(ABOUT THIS TASK):
Locate the word "phonon" in the material, then show every line that holds it.

======== SOURCE MATERIAL

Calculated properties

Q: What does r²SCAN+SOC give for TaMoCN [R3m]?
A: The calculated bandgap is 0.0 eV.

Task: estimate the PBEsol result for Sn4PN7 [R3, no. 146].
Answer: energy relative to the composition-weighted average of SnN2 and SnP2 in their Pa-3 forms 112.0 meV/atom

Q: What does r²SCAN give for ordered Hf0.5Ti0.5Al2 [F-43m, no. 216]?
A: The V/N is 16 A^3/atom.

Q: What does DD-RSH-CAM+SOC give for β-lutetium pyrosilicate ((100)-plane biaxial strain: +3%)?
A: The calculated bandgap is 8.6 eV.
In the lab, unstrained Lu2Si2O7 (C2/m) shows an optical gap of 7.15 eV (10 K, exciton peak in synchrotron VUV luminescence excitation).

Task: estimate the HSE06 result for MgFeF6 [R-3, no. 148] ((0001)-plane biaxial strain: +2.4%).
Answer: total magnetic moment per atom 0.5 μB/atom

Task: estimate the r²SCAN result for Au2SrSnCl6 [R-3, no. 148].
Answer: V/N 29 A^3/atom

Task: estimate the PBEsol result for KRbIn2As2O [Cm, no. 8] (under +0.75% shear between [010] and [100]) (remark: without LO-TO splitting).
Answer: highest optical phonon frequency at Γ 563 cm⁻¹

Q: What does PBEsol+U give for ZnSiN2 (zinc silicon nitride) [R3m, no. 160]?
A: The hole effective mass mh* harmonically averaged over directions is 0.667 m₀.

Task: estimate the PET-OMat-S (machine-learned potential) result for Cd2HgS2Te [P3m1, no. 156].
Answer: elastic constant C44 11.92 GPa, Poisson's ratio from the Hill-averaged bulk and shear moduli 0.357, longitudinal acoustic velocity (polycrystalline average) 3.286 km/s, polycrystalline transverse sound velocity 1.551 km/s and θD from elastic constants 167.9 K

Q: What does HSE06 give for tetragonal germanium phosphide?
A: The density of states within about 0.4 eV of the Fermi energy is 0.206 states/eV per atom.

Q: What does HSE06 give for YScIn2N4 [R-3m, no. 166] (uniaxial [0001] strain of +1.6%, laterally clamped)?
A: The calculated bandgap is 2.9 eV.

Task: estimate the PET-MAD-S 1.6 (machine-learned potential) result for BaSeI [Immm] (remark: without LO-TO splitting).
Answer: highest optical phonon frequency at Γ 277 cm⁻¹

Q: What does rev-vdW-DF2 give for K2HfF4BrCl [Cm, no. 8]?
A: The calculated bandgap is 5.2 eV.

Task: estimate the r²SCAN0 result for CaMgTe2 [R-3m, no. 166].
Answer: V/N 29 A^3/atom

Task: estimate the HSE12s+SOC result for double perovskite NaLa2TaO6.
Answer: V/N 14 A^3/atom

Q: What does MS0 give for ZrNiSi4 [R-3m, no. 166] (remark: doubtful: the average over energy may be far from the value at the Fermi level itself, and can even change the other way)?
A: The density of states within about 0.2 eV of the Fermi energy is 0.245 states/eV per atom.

================
======== SOURCE MATERIAL

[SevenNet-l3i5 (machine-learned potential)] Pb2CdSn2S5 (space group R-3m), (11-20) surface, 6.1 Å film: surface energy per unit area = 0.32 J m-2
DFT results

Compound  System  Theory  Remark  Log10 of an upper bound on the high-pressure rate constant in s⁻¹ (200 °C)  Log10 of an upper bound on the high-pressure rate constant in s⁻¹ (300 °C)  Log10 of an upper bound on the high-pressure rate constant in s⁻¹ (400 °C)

================
======== SOURCE MATERIAL

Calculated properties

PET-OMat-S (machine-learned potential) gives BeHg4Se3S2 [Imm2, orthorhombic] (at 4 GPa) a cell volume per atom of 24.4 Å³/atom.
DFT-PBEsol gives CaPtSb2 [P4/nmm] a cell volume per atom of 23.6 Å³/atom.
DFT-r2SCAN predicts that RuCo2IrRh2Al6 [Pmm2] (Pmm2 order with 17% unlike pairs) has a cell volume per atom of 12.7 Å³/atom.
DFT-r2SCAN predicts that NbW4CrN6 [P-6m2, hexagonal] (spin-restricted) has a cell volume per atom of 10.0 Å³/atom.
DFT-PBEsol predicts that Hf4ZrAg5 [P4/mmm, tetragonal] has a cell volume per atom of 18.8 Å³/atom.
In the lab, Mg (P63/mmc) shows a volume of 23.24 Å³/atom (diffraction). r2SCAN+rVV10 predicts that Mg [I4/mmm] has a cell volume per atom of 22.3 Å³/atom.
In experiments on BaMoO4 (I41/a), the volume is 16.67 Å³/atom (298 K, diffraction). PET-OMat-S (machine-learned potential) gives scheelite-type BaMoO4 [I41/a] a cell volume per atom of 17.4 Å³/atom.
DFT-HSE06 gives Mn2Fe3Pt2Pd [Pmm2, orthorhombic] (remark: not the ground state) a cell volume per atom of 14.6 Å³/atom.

================

(PROBLEM SOLUTION):
Answer: highest optical phonon frequency at Γ 563 cm⁻¹
Answer: highest optical phonon frequency at Γ 277 cm⁻¹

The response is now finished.